2003-07-09 Thread Rudi Starcevic
Achilleus,

Thanks - I'll look into that.

Cheers
Regards
Rudi.

> Rudi, i would suggest using a proved framework
> for logging.
> 
> Why dont you try to build a function in PHP
> that acts as syslog.
> .i.e you have
> facility (name of your app/page)
> priority (usually e.g. info in your case)
> action (what to do with the message, file, apache log, pgsql insert 
> etc..)
> 
> Then in your calling function you specify facility,priority,your 
> message, and the previous table is consulted as to which action to take.
> 
> In your message you could put in as ::text the numbers you want.
> 
> For instance if the page is named foo.php, then
> the facility would be foo.php-impression,
> foo.php-click.
> 
> So you only call a php function.
> 
> On Wed, 9 Jul 2003, Rudi Starcevic wrote:
> 
> > Thanks Achilleus,
> > 
> > I know there's a couple of ways I could do this.
> > 
> > In my first email I can see a senario of 1 select plus 100 inserts.
> > 
> > Another may be 1 select plus 1 insert.
> > For example;
> > In a table of 3000 rows a user submits a query which returns 100 rows.
> > I could loop through the result set and build a string of id's ( 
> > 1,2,5,7,8,9,44,22 etc ) and
> > make one insert into a logging table of the entire string.
> > 
> > At a later time, say once every 24 hours, I could select each row of 
> > id's and make further inserts into another
> > logging table.
> > Eg. I extract 1 row with a string of 100 key's and make 100 inserts into 
> > a second log table.
> > 
> > I could even then use a 'count(id), date GROUP BY date' select to add a 
> > single row to a further logging table
> > which has one row per id with a count of all impressions/click's for 
> > that day.
> > 
> > Thanks
> > I'm just trying to explore way's of logging hits and maximize 
> > performance for the end user.
> > I hope I explained all that OK and didn't ramble to much.
> > 
> > Cheers
> > Rudi.
> > 
> > 
> > 
> > 
> > 
> > 
> > 
> > 
> > Achilleus Mantzios wrote:
> > 
> > >Thats why people who want entreprise apps
> > >must use enterprise frameworks.
> > >
> > >In J2EE for instance you could use LOG4J
> > >which is sorta equivalent of syslog for java.
> > >
> > >See if there is a logging module for PHP.
> > >
> > >PgSQL has no clue of who the user is.
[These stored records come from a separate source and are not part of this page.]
Pt3S4Te2 in #12, neutral vacancy on the sulfur sublattice (VS), periodic cell with 27 atoms
functional: r2SCAN+D3(BJ)
mean radial displacement of the defect's first coordination shell (positive outward): -0.029 Å
maximum host-atom displacement: 0.885 Å

Ag3PSe4 in #31, substitutional chromium on the silver site (CrAg) (site 2 of 2), 1 of 12 replaced
functional: WC
remark: doubtful: it includes the strain energy of another functional's geometry
energy of substitution: 0.5 eV

ordered Sn0.125Ge0.3125Si0.5625 in #1, neutral vacancy on the tin sublattice (VSn) (next to 1 Ge and 3 Si), periodic cell with 32 atoms
functional: r²SCAN
calculated gap between the highest occupied and lowest unoccupied levels: 0.000 eV

Ga2AlNP2 in #8, neutral native gallium interstitial (Ga(i)), pure-element reservoirs, 36-atom supercell
functional: HSE
remark: doubtful: it includes the strain energy of another functional's geometry
energy of formation: 1.8 eV

Tl3TeO3F3 in #146, substitutional cadmium on the thallium site (CdTl) (next to 3 F and 3 O), 1 of 9 replaced
functional: DD-r2SCANH
calculated gap between the highest occupied and lowest unoccupied levels: 2.283 eV
net magnetic moment of the simulation cell (spin only): 1 Bohr magnetons
largest local magnetic moment (spin contribution): 0.312 Bohr magnetons

BaNiGa3(100) surface in #107, 6.6 Å thick film
functional: r²SCAN
average distance from each atom to its closest neighbor: 2.617 Å
distance between the top and bottom atomic planes of the slab: 4.912 Å
minimum nearest-neighbour distance: 2.376 Å

Y2IrSi in #5, substitutional silver on the iridium site (AgIr), 1 of 7 replaced
functional: PET-OMAD-S (machine-learned potential)
energy of substitution: 1.1 eV

HfSnS3Te in #8
functional: r²SCAN
DOS within ~0.4 eV of EF: 0.076 states/eV per atom

Ca2ScOsO6(010) surface in #14, 5.6 Å thick film
functional: HSE
remark: not the ground state
valence band maximum below the vacuum level: 5.5 eV

Ba2MgPd4In3 in #115
functional: r2SCAN+D3(BJ)
DOS within ~0.4 eV of EF: 0.504 states/eV per atom

InBi2Te4 in #166, two-dimensional (2D) nanosheet, 1-layer slab
functional: rVV10
DOS within ~0.2 eV of EF: 0.564 states/eV per atom

La2RhAl4Ge2 in #139
functional: r²SCAN
E_form: -0.8 eV per atom

IrCo(0001) surface in #166, 8.3 Å thick film
functional: HSE
magnetization M: 1.4 Bohr magnetons per atom

HgTl4S2(100) surface in #2, 11.6 Å thick film
functional: HSE
calculated direct gap Eg,dir: 1.845 eV

ordered W0.5Mo0.5S2, two-dimensional (2D) nanosheet
functional: r2SCAN-L
calculated maximum bandgap in the neighbourhood of the Fermi energy: 1.659 eV
calculated gap between the highest occupied and lowest unoccupied levels: 1.659 eV

MnPd4Cu4 in I4/mmm
functional: GGA-PBEsol
elastic stiffness constant C13: 150.8 GPa
elastic stiffness constant C33: 231.5 GPa
elastic stiffness constant C44: 94.17 GPa
largest local magnetic moment (spin contribution): 3.673 Bohr magnetons
Poisson's ratio (Voigt–Reuss–Hill average): 0.337
polycrystalline longitudinal elastic wave velocity vl: 5.045 km/s

MgZrTiO5(100) surface in #12, 10.0 Å thick film
functional: SevenNet-l3i5 (machine-learned potential)
surface formation energy: 1.2 J/m^2

MgGaAlSe3Te in #1
functional: SCAN+rVV10
remark: doubtful: the cell isn't fully relaxed
volume per atom: 27 Å³ per atom

Sr3CaIrO6 in #167, substitutional nitrogen on the oxygen site (NO), 1 of 24 replaced
functional: vdW-DF-cx
remark: doubtful: the moment doesn't fit the electron count, so bands are partly filled on this k-mesh
net magnetic moment of the simulation cell (spin only): 4.779 Bohr magnetons
largest local magnetic moment (spin contribution): 0.773 Bohr magnetons

YSc4AlN6 in #6, substitutional lead on the scandium site (PbSc) (site 4 of 4), 1 of 16 replaced
functional: HSE
calculated maximum bandgap in the neighbourhood of the Fermi energy: 1.501 eV
calculated gap between the highest occupied and lowest unoccupied levels: 0.000 eV

ordered MgSb1.5As0.5 in #8
functional: HSE
remark: doubtful: it includes the strain energy of another functional's geometry
alloy formation enthalpy from the Cmce parent compounds MgSb2 and MgAs2: 8.986 meV per atom

LaYPd6 in #123, substitutional calcium on the yttrium site (CaY), 1 of 4 replaced
functional: SOGGA
DOS within ~0.4 eV of EF: 0.596 states/eV per atom

NdCoSb2(100) surface in #129, 4.3 Å thick film
functional: vdW-DF2
vacuum work function: 4.3 eV

MgGa2Se2Te2 in P1, Ca substituting for Mg, 1 in 5
functional: GGA-PBEsol
energy of substitution: -0.9 eV

Mg3Y3Zn2Al(10-10) surface in #189, 19.7 Å thick film
functional: r²SCAN
surface formation energy: 1.3 J/m^2

Ga5NPAs3 in #44, substitutional carbon on the nitrogen site (CN), 1 of 5 replaced
functional: r2SCAN+D3(BJ)
calculated maximum bandgap in the neighbourhood of the Fermi energy: 0.570 eV
calculated gap between the highest occupied and lowest unoccupied levels: 0.000 eV

chalcopyrite CuBSe2, substitutional tellurium on the copper site (TeCu), 1 of 10 replaced
functional: SevenNet-0+D3(BJ) (machine-learned potential)
energy of substitution: 1.8 eV

MnB (manganese monoboride) in #63, (100)-oriented surface, 8.7 Å thick film
functional: PBEsol+SOC
DOS within ~0.2 eV of EF: 0.749 states/eV per atom
largest local magnetic moment (spin contribution): 3.118 Bohr magnetons
maximum absolute site-resolved orbital moment m_orb: 0.015 Bohr magnetons

Pt2CuIn4(10-11) surface in #166, 7.4 Å thick film
functional: r2SCAN+SOC
vacuum work function: 4.2 eV

TiTa2NbC4 in #119
functional: PET-OMat-S (machine-learned potential)
B0: 295 GPa

BeS (beryllium sulfide) in #164
functional: sX-LDA
electron effective mass: 0.52 m₀

Cu14ZnIn in P4/mmm, neutral Cu vacancy (site 5 of 5), 32-atom cell, from the pure elements
functional: HSE
remark: doubtful: it includes the strain energy of another functional's geometry
energy of formation: 0.9 eV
formula  symmetry  system  experiment  theory  remark  result
Ti$_4$SnGeAs$_2$Te$_4$  I$\bar{4}$2m  6 GPa  -  BEEF-vdW  -  N(E) within ~0.4 eV of E$_F$ 0.551 states/eV per atom
Y$_6$WO$_{12}$  R$\bar{3}$  +2.4% axial strain in the [0001] direction  -  r²SCAN  without LO-TO splitting  maximum zone-center phonon frequency (no LO-TO splitting) 781 1/cm
CrB2  P63/mmc  -  CrB2 (P6/mmm): volume 7.82 Å³/atom (diffraction)  r2SCAN-L  -  atomic volume 8 A^3/atom
MgAgSe$_2$O$_6$  C2/m  -  -  SevenNet-l3i5 (machine-learned potential)  -  atomic volume 16 A^3/atom
GaS  R$\bar{3}$m  -1.5% axial strain in the [0001] direction  GaS (3-layer polytype, R-3m): band gap 2.55 eV (film, room-temperature photoluminescence)  GW (G0W0@HSE06)  -  theoretical VBM–CBM gap 2.6 eV
AgNi$_2$Au$_2$Sn  Imm2  -  -  PBEsol  doubtful: the cell and its end members may not have kept one structure  mixing energy relative to AgNi$_4$Sn and AgAu$_4$Sn in the F$\bar{4}$3m structure 34.96 meV per atom
Pb$_4$As$_2$ClBr  P2/m  -  -  SevenNet-l3i5 (machine-learned potential)  -  lowest Γ-point phonon frequency excluding acoustic modes (imaginary reported as negative) 26.18 1/cm
SrMgRh2Ge2  P-3m1  -  -  PET-OMat-S (machine-learned potential)  without LO-TO splitting  maximum zone-center phonon frequency (no LO-TO splitting) 311 1/cm
SnPb4Si3  Amm2  -  -  PBEsol  -  N(E) within ~0.4 eV of E$_F$ 0.388 states/eV per atom; largest normal-mode wavenumber at the simulation cell's Brillouin-zone center 446.2 1/cm
NiSn  P6$_3$/mmc  -  -  PBEsol  -  N(E) within ~0.2 eV of E$_F$ 0.522 states/eV per atom; avg. Fermi velocity v$_F$ 6.932 10⁵ m/s
Sc$_2$GeS$_4$  R$\bar{3}$m  -  -  BEEF-vdW  -  ΔH$_f$ -0.8 eV/atom
MgCdInBi  Pmmm  -2.4% strain along the [001] axis, no transverse cell relaxation  -  r2SCAN+SOC  -  N(E) within ~0.2 eV of E$_F$ 0.375 states/eV per atom; avg. Fermi velocity v$_F$ 9.532 10⁵ m/s
Ca3SbBr2Cl  P4/mmm  -  -  PBEsol  -  effective mass of electrons 0.37 m₀
Ca$_2$ICl$_3$  Cm  -  -  r2SCAN+rVV10  -  mixing energy relative to CaI$_2$ and CaCl$_2$ in the R$\bar{3}$m structure 15.79 meV per atom
Nb2PbC  P63/mmc  -  -  PET-OMat-S (machine-learned potential)  -  shear modulus (VRH average) 71.13 GPa; isotropic Young's modulus in the Voigt–Reuss–Hill (VRH) scheme 180.6 GPa; C$_{11}$ 236.2 GPa; C$_{12}$ 73.56 GPa; C$_{13}$ 91.73 GPa; C$_{33}$ 192.2 GPa
PtZnIn  F$\bar{4}$3m  -  -  HSE06  -  ΔH$_f$ -0.5 eV/atom
Ag$_2$CdSiS$_3$Te  Cm  -  -  PBEsol  -  hole effective mass (harmonic mean over directions) 0.686 m₀; shear modulus (VRH average) 16.83 GPa; isotropic Young's modulus in the Voigt–Reuss–Hill (VRH) scheme 45.78 GPa; Poisson's ratio (Hill) 0.360; longitudinal sound speed in the polycrystalline material 3.868 km s⁻¹
Zn$_2$HgSeTe$_2$  Cm  -  -  PBEsol  without LO-TO splitting  maximum zone-center phonon frequency (no LO-TO splitting) 208 1/cm
InGaAl2N4  R-3m, No. 166  external pressure of 5 GPa  -  PET-OMAD-S (machine-learned potential)  -  mean phonon thermal conductivity κ$_{ph}$ at a temperature of 300 K 12.51 W m⁻¹ K⁻¹; 300 K lattice thermal conductivity (LTC) transverse to the c axis 14.40 W m⁻¹ K⁻¹; κ$_L$,c(300 K) 8.721 W m⁻¹ K⁻¹; orientation-averaged phonon thermal conductivity at 300 K for isotopically pure material 12.56 W m⁻¹ K⁻¹
TaCuSn  P6$_3$/mmc  -  -  PBEsol  -  theoretical VBM–CBM gap 0.0 eV
TiZrW$_2$N$_4$  Amm2  -  -  PBEsol+DMFT  -  largest long-lived d-shell local moment in the paramagnetic state 0.044 μB; largest equal-time local magnetic moment of any d shell 1.441 μB; quasiparticle mass enhancement 1.057
AgGaCl$_3$Br  P1  -2% axial strain in the [100] direction  -  PET-OMAD-S (machine-learned potential)  -  atomic volume 29 A^3/atom
hexagonal CdS  -  (11$\bar{2}$0) in-plane biaxial strain of +0.5%  unstrained CdS (P63mc): volume 25.12 Å³/atom (diffraction)  LDA  -  atomic volume 24 A^3/atom
Mg$_4$RhCu  I422  sheared by +2.25% between the [110] and [001] axes  -  revTPSS  -  N(E) within ~0.2 eV of E$_F$ 0.243 states/eV per atom
SnSe  Fmm2  -  -  rVV10  -  N(E) within ~0.2 eV of E$_F$ 0.062 states/eV per atom
SnAs$_3$  Pmm2  -  -  WC  -  N(E) within ~0.2 eV of E$_F$ 0.479 states/eV per atom
MnHfN$_2$  P3m1  -  -  HSE06  doubtful: a missing or small moment may come from starting with too little spin, or none  lowest Γ-point phonon frequency excluding acoustic modes (imaginary reported as negative) 187.7 1/cm
FrRbTiCl$_6$  F$\bar{4}$3m  -  -  HSE06  -  atomic volume 32 A^3/atom
AlB$_3$P$_2$As$_2$  P3m1  (0001) in-plane biaxial strain of -1%  -  r²SCAN  -  lattice parameter a 3.371 Å; lattice constant c 11.69 Å; crystal density 3.913 g/cm^3; ⟨d$_{NN}$⟩ 2.054 Å; shortest B nearest-neighbour distance 1.978 Å; largest B–ligand distance in the first coordination shell 2.079 Å
chalcopyrite AgAlSe$_2$  I$\bar{4}$2d  -  volume 23.83 Å³/atom (diffraction)  MS2  -  atomic volume 24 A^3/atom
Ba3SrCa2S6  Cm  -  -  PET-OMat-S (machine-learned potential)  -  atomic volume 29 A^3/atom
wurtzite ZnS  P63mc  -  ZnS (F-43m): static permittivity 8.9 (300 K, oscillator fit to infrared reflectivity)  r²SCAN  -  static dielectric constant ε$_0$ 8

> > >I dont think delegating this logging task
> > >to pgSQL is a good idea.
> > >
> > >Dont get me wrong,
> > >I like and use php myself, but only when i know
> > >the exact limits of how far the specific project
> > >will go in the future.
> > >
> > >On Wed, 9 Jul 2003, Rudi Starcevic wrote:
> > >
> > >  
> > >
> > >>Hi,
> > >>
> > >>I have an application where user's can view records in a short form with 
> > >>their first select
> > >>and view a long form with a second select.
> > >>The first view I term an impression.
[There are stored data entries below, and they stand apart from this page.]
Computed values

1. thermal ALD of RhAl on Al/Rh-terminated RhAl(110) using RhCl₃, AlI₃ and H₂ in sequence, doses: 10 Pa for 2 s then 100 Pa for 10 s then 100 Pa for 10 s, with 5 s purges: a mean-field microkinetic model on optB88-vdW//rev-vdW-DF2 (worse than guessing on published processes) (remark: this model missed its lab check; growth from the precursor alone may be false; saturation is unsure, as dense layers rebuild the surface) lowest temperature of the ALD window (scanned from 50 to 400 °C) 175 °C, highest temperature of the ALD window (scanned from 50 to 400 °C) 200 °C
2. AlN [P6₃mc], ordered substitutional alloy with B occupying 1/2 of the Al sites, wurtzite-type, uncharged AlBN₂ cell in space group P3m1 with full (0001) monolayers of B, [0001] tensile loading with all other stresses relaxed to zero: RPBE true tensile stress (at 1% tensile strain) 5.58 GPa, true tensile stress (at 2.5% tensile strain) 13.7 GPa, true tensile stress (at 5% tensile strain) 26.2 GPa, true tensile stress (at 7.5% tensile strain) 36.8 GPa, true tensile stress (at 10% tensile strain) 44.6 GPa, true tensile stress (at 12.5% tensile strain) 49.1 GPa
3. Co [Fm3̄m], Nᵢ diffusion, FM: RPBE (remark: this method missed its lab check on diffusivities) migration barrier for diffusion in three dimensions (without zero-point energy) 1.46 eV, migration barrier for diffusion in three dimensions (with zero-point energy) 1.44 eV
4. freestanding HfO₂ membrane with (001) faces and 6 cation layers, derived from the polar oIII polymorph (Pca2_1), polar axis c, with 2 × (OH⁻ added on the positive face and H⁺ added on the negative face) per 26 Å² cell, faces named by its polarization as cut: HSE06 on r²SCAN+rVV10 geometries (remark: not checked against measurements) energy of the crystal that it was cut from relative to the bulk monoclinic (P21/c) phase 72.4 meV per cation
5. monoclinic (P21/c) Hf₀.₅Zr₀.₅O₂ where Ga occupies 6.25% of the cation sites and F occupies 3.12% of the anion sites, stress-free, Hf₁₅Zr₁₅Ga₂O₆₂F₂ SQS supercell, one configuration: HSE06 on r²SCAN+rVV10 geometries (remark: not checked against measurements) highest filled level relative to the polar Pca21 phase's (aligned at the anions) 0.04 eV, lowest empty level relative to the polar Pca21 phase's (aligned at the anions) -0.31 eV
6. an extra Ru atom in amorphous HfO2, charge +4, mean over cells' lowest sites: DFT-r2SCAN (remark: a learned potential made the glass) Bader charge of Ru 1.81 e, net spin moment 2 μB
7. gaseous H2, name: hydrogen: ωB97M-V//ωB97X-D3(BJ) vertical ionization energy 16.51 eV, adiabatic ionization energy 15.31 eV
8. gas-phase dissociative ionization e⁻ + BMe2(iPr) → BMe2⁺ + iPr + 2 e⁻: B2GP-PLYP-D3(BJ)//ωB97X-D3(BJ) (remark: not checked against measurements) thermochemical threshold energy at 0 K 9.98 eV
9. gaseous BiBr2, name: bismuth dibromide: ωB97X-D3(BJ) harmonic wavenumber (mode 1 of 3 in ascending order) 72 cm-1, harmonic wavenumber (mode 2 of 3 in ascending order) 238 cm-1, harmonic wavenumber (mode 3 of 3 in ascending order) 248 cm-1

> > >>The second view I term a click.
> > >>
> > >>I'd like to log the impression's and click's.
> > >>I'm wondering which is the most effiecient way to do this.
> > >>
> > >>I know I can do it in the application, PHP, by looping through the 
> > >>result set and inserting into a logging table but
> > >>am wondering if it quicker to write a rule or trigger so that each 
> > >>individual select is logged into a logging table
> > >>as it's selected.
> > >>
> > >>For example:
> > >>If I have a table of 3000 row's and the user submits a query which 
> > >>retrieve's 100 rows.
> > >>In the first senario I could loop through the 100, using a language PHP 
> > >>or Perl, and make 100 inserts after the first select is complete.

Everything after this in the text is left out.